~ Monday, September 05, 2005 ~
Unstopping the Press
Dear Carrie~, Beard Mutterer, and Anyone Else who Thought I was Going Back to Plan my Own Wedding,
Look, I know I'm not exactly the sort of blogger who runs to post every time her hair grows another inch, but give me a *little* credit here: just because I'm not posting doesn't mean I'm running off and eloping behind your backs. Honestly, you really think I'd let something like my own engagement go by without, at the very least, a post announcing my change of status? You know me better than that. An event that significant, and you know I'd be teasing out every detail and over-describing every plot point ("and then he began to roll up his trouser leg in preparation for kneeling down, although I didn't realize what was happening at the time, because I was busy admiring the trouser fabric, which was a lightweight chocolate-colored wool--an interesting choice for summertime, I remember thinking--and a bit wrinkled, but what do you expect from someone who's been on horseback all day?"), all to craft an overly lengthy play-by-play account, complete with too much background, too little action, excessive punctuation, and a whole mess of punchlines that don't punch.
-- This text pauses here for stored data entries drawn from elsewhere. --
C4H10N2O4 (P212121), at 4 GPa, relaxed in LDA (CP2K):
{"group": "P2_12_12_1", "cell": {"a": 5.368, "b": 9.096, "c": 10.917}, "sites": [["C", "4a", 0.0148, 0.0051, 0.2838], ["C", "4a", 0.1475, 0.447, 0.4649], ["C", "4a", 0.1728, 0.5194, 0.8647], ["C", "4a", 0.2152, 0.5734, 0.2658], ["H", "4a", 0.0212, 0.4528, 0.906], ["H", "4a", 0.0327, 0.7305, 0.8875], ["H", "4a", 0.0731, 0.167, 0.414], ["H", "4a", 0.1184, 0.1327, 0.7192], ["H", "4a", 0.145, 0.161, 0.0699], ["H", "4a", 0.1509, 0.4092, 0.6909], ["H", "4a", 0.1657, 0.7002, 0.5594], ["H", "4a", 0.1681, 0.6846, 0.2992], ["H", "4a", 0.1725, 0.7063, 0.7462], ["H", "4a", 0.215, 0.9839, 0.9155], ["N", "4a", 0.065, 0.6545, 0.8161], ["N", "4a", 0.1238, 0.065, 0.3795], ["O", "4a", 0.0288, 0.5561, 0.5106], ["O", "4a", 0.0979, 0.8916, 0.2323], ["O", "4a", 0.133, 0.3198, 0.507], ["O", "4a", 0.2179, 0.7846, 0.6126]]}

C4H10N2O4 (P212121), at 8 GPa, relaxed in r2SCAN+D3(BJ) (our DFT code):
{"group": "P2_12_12_1", "cell": {"a": 5.189, "b": 9.495, "c": 10.466}, "sites": [["C", "4a", 0.002, 0.0156, 0.2736], ["C", "4a", 0.1451, 0.5237, 0.8747], ["C", "4a", 0.1722, 0.4381, 0.4807], ["C", "4a", 0.2348, 0.5794, 0.2842], ["H", "4a", 0.0128, 0.7268, 0.8767], ["H", "4a", 0.0222, 0.9739, 0.582], ["H", "4a", 0.0674, 0.1836, 0.3912], ["H", "4a", 0.1149, 0.1319, 0.7382], ["H", "4a", 0.1311, 0.3934, 0.7092], ["H", "4a", 0.139, 0.1618, 0.0404], ["H", "4a", 0.1839, 0.6769, 0.3325], ["H", "4a", 0.1927, 0.692, 0.7467], ["H", "4a", 0.2034, 0.6974, 0.5483], ["H", "4a", 0.2139, 0.9564, 0.902], ["N", "4a", 0.0584, 0.6514, 0.8084], ["N", "4a", 0.1272, 0.088, 0.3605], ["O", "4a", 0.0557, 0.5394, 0.5342], ["O", "4a", 0.0735, 0.8959, 0.239], ["O", "4a", 0.1541, 0.3133, 0.5144], ["O", "4a", 0.2263, 0.7896, 0.5874]]}

C4H10N2O4 (P212121), at 8 GPa, relaxed in rVV10 (our DFT code):
{"group": "P2_12_12_1", "cell": {"a": 5.281, "b": 9.455, "c": 10.608}, "sites": [["C", "4a", 0.0036, 0.0134, 0.2755], ["C", "4a", 0.1502, 0.522, 0.8733], ["C", "4a", 0.1703, 0.4393, 0.4788], ["C", "4a", 0.23, 0.5793, 0.2812], ["H", "4a", 0.0135, 0.9689, 0.5842], ["H", "4a", 0.0141, 0.7273, 0.8777], ["H", "4a", 0.0694, 0.1808, 0.3958], ["H", "4a", 0.114, 0.1315, 0.7361], ["H", "4a", 0.1365, 0.3949, 0.7065], ["H", "4a", 0.1388, 0.1597, 0.0455], ["H", "4a", 0.1791, 0.6792, 0.327], ["H", "4a", 0.1889, 0.6947, 0.7464], ["H", "4a", 0.195, 0.6999, 0.5496], ["H", "4a", 0.2154, 0.9618, 0.9042], ["N", "4a", 0.0591, 0.6516, 0.8092], ["N", "4a", 0.1259, 0.0837, 0.3644], ["O", "4a", 0.0524, 0.5417, 0.5318], ["O", "4a", 0.0762, 0.8933, 0.2379], ["O", "4a", 0.1554, 0.3131, 0.5141], ["O", "4a", 0.2267, 0.791, 0.5924]]}

C4H10N2O4 (P212121), at 8 GPa, relaxed in r2SCAN+rVV10 (our DFT code):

Now, do you see a long play-by-play account of the circumstances under which I was the happy recipient of a marriage proposal? I didn't think so. You may now safely conclude that I am not planning to be married in the immediate future.
In other news, I went to see a movie last night, I'm working part-time in a dance shoe store, and my hair has grown another inch.
P.S. If I *were* engaged, and I wanted to keep it a secret, a. I probably wouldn't mention it on my blog, and b. I probably wouldn't tell you about it, even if you asked, because then it wouldn't be a secret anymore, would it?